Monday, December 06, 2004

Yet Another Function of Infallibility

At some point one is certainly entitled not to rehash old arguments. I do not personally get involved in discussions of the trinity as a doctrine; there's almost no chance that anyone will present me with an argument I haven't seen before.

I count this, however, as a personal prerogative, not some doctrinal statement about my authority.

So over in Ponty's blog we get into this long thread about Mariology, and in comment #30 he says:

"#23: Your presupposition is “If the popes and Eastern patriarchs have endorsed it, it is correct.” But of course, Protestantism is practically defined by its rejection of some sort of generative infallibility among a certain class of people.

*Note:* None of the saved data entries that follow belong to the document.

{"formula": "hexagonal YLaO3", "sg": "P6_3/mmc", "xc": "HSE06+BSE", "refractive index at 589 nm including excitonic effects": 2.062}
{"formula": "trigonal Lu2H2ClI3", "sg": "P3m1", "xc": "HSE06+BSE", "refractive index at 589 nm including excitonic effects": 2.505}
{"formula": "BaAlGaSe4", "sg": "Ama2", "case": "+3% uniaxial strain along [001]", "xc": "HSE06+BSE", "refractive index at 589 nm including excitonic effects": 2.531}
{"formula": "orthorhombic Zn2MgSe3", "sg": "Pmn2_1", "case": "on the lattice of MgZn2S3", "xc": "HSE06+BSE", "refractive index at 589 nm including excitonic effects": 2.619}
Simulation summary

With rev-vdW-DF2//r2SCAN+rVV10, we obtain for an inhibitor layer of hexafluoroacetylacetone (enol) (bound by Hhfac → C5HO2F6* + ½ H2) on Ru (0001), bare (1.57 nm² supercell) (remark: r2SCAN+rVV10 missed its lab check on layers' densities and losses) a θ_sat, until sites run out or further molecules gain over 2.0 eV less than the first of 2.5 molecules per nm².
With LAK, we obtain for CrB-type tantalum monoboride (remark: not checked against measurements) a total Fermi surface area, summed over both spins of 20.8 Å⁻², an average Fermi velocity of 7.96 ×10⁵ m/s and a Fermi-level DOS per atom of 0.194 states/(eV atom).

We ran DFT (LDA) on ordered In0.75Ga0.25Te0.875S0.125 (space group Amm2) (at a pressure of 2 GPa) and found that its V/N is 26.3 Å3/atom.
Measurements on FeNi (P4/mmm) find a volume of 11.49 Å³/atom (diffraction). When the Fe-Ni compound FeNi (space group R-3m) is calculated with AM05, the V/N is 10.7 Å3/atom.
Experiment gives Se (P3121) a shear modulus of 6.6 GPa (trigonal gray, polycrystal), a Young's modulus of 23.4 GPa (hexagonal, isotropic average of single-crystal elastic constants, ultrasonics), a C11 of 18.6 GPa (trigonal, single crystal, 298 K), a C12 of 6.6 GPa (at room temperature, on a single crystal) and a C13 of 26.2 GPa (hexagonal, single crystal, 300 K). We ran DFT-PBEsol on trigonal Se (remark: doubtful: it relaxed to a cell whose proportions differ from the given one's by over 8%) and found that its G_Hill is 19.94 GPa, its polycrystalline Young's modulus (Hill) is 48.70 GPa, its single-crystal elastic constant C11 is 37.21 GPa, its single-crystal elastic constant C12 is 10.39 GPa and its single-crystal elastic constant C13 is 28.25 GPa.
When ordered Rb0.75Na0.25MgF3 (space group Im-3m) (under biaxial strain of +0.75% in the (111) plane) is calculated with DFT-PBE, the V/N is 13.8 Å3/atom.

Ga2F3 (#12), at a pressure of 8 GPa / DFT (PBEsol) / V/N: 12.5 Å³ per atom
Zr3Ta3Ir2 (#25) / DFT (PBEsol) (remark: without LO-TO splitting) / top zone-centre optical mode: 287 cm^-1
Nb4PbC2 (#166) / DFT (PBEsol) / V/N: 15.2 Å³ per atom
cubic potassium niobate, under uniaxial strain of +3% in the [001] direction, other dimensions fixed / r2SCAN meta-GGA (remark: doubtful: two programs disagree under PBEsol) / k (193 nm): 0.575
Y2In4O9 (#8), (001) biaxial strain, ε = -1% / r2SCAN meta-GGA / cell length a: 13.74 angstrom / lattice parameter b: 3.333 angstrom / lattice parameter c: 8.473 angstrom / calculated density: 6.824 g/cm3 / ⟨dNN⟩: 2.147 angstrom / shortest Y nearest-neighbour distance: 2.163 angstrom
Pd3C (#167) / PET-OMat-S (machine-learned potential) / V/N: 13.4 Å³ per atom
Ti4PbSiC2 (#187) / PET-OMAD-S (machine-learned potential) / C44: 91.18 GPa / νH: 0.240 / speed of sound (longitudinal, polycrystalline): 6.221 km s⁻¹ / S-wave velocity of the polycrystalline material: 3.638 km s⁻¹ / Debye temperature derived from elastic moduli: 499.4 K
RbLa2TlSe4 (#187) / DFT (PBEsol) / average electron effective mass: 0.86 m_0
Fe2Sn (#194) / BEEF-vdW / density of states N(E) averaged over approximately EF ± 0.2 eV: 0.936 states/eV per atom / DOS spin polarization near EF: -57.87 % / maximum local spin moment: 2.517 μ_B
LuAuAg (I4mm) / HSE06 hybrid DFT / bulk modulus K: 96 GPa
HfSiC2 (#160), +1.5% uniaxial strain parallel to [0001] / DFT (PBEsol) / calculated minimum vertical band gap: 0.836 eV
Pt3TeS3Se2 (P3m1), -1% biaxial strain in the (0001) plane / rev-vdW-DF2 / V/N: 19.7 Å³ per atom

{"formula": "hexagonal Ag1 Bi1 S1 Se1", "sg": "#186", "xc": "GW (G0W0@r2SCAN)", "spectral weight of the quasiparticle peak at the VBM": 0.75, "renormalisation factor Z at the conduction-band minimum": 0.78}
{"formula": "orthorhombic Cd1 Cu2 S2 Sn1 Te2", "sg": "#42", "xc": "GW (G0W0@HSE06)", "spectral weight of the quasiparticle peak at the VBM": 0.74, "renormalisation factor Z at the conduction-band minimum": 0.77}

"Exactly! And that is precisely why Protestantism is incapable of holding on to the fullness of the faith in its confrontation with modernity."

Well, in a sense Catholicism has been incapable of holding on to it too, for Catholicism spawned Protestantism. Claiming infallibility is fairly effective in cutting off interminable debate of basic principles, at least internally. It does nothing at all about cutting them off externally. And in fact, it presents a tradeoff. The ultimate defense of arguments is being tested against refutation; hence, anything that curtails those tests reduces confidence in those arguments.

In practice, cutting off debate is a temptation to sin by ignoring the refutation of poor arguments. In the world at large, debate cannot be cut off, but it can be crippled by poor communication. Hence bad RC and EO doctrinal claims are refuted every day; it's just that RC and EO authorities ignore these refutations. And I mean "refuted" in a very specific and objective sense: they are found to be not valid by individuals.

As soon as one has to talk about infallibility, one is admitting that human reasoning is not all that it could be-- and not because of the limitations of reason, but because sin contaminates reasoning. It's obvious that claims to infallibility occaisions of near (if not actual) sin, due to the temptation to dress one's assertions up in supernal authority. But such assertions should not be refutable even in ordinary reasoning.

Which brings me back to the original quote. Even if the "infallible" churches are less tempted to dump basic items of faith, I do not think they are protected from obscuring these truths in a thicket of errors or extraneous claims and practices. Mariology stands as an object case: one need not look far to see places in the RC church where devotion to Mary is elevated practically to worship, and Jesus becomes an appendage.

Also, infallibility must stand on its own feet. If it is needed to justify dogmatizing certain principles, the more fundamental solution is to dogmatize them directly. The more controversial propositions infallibility is stretched to cover, the more people are encouraged to doubt the fundamentals. In that wise, Protestantism is nothing more than the acknowledgement of the real state of human judgement.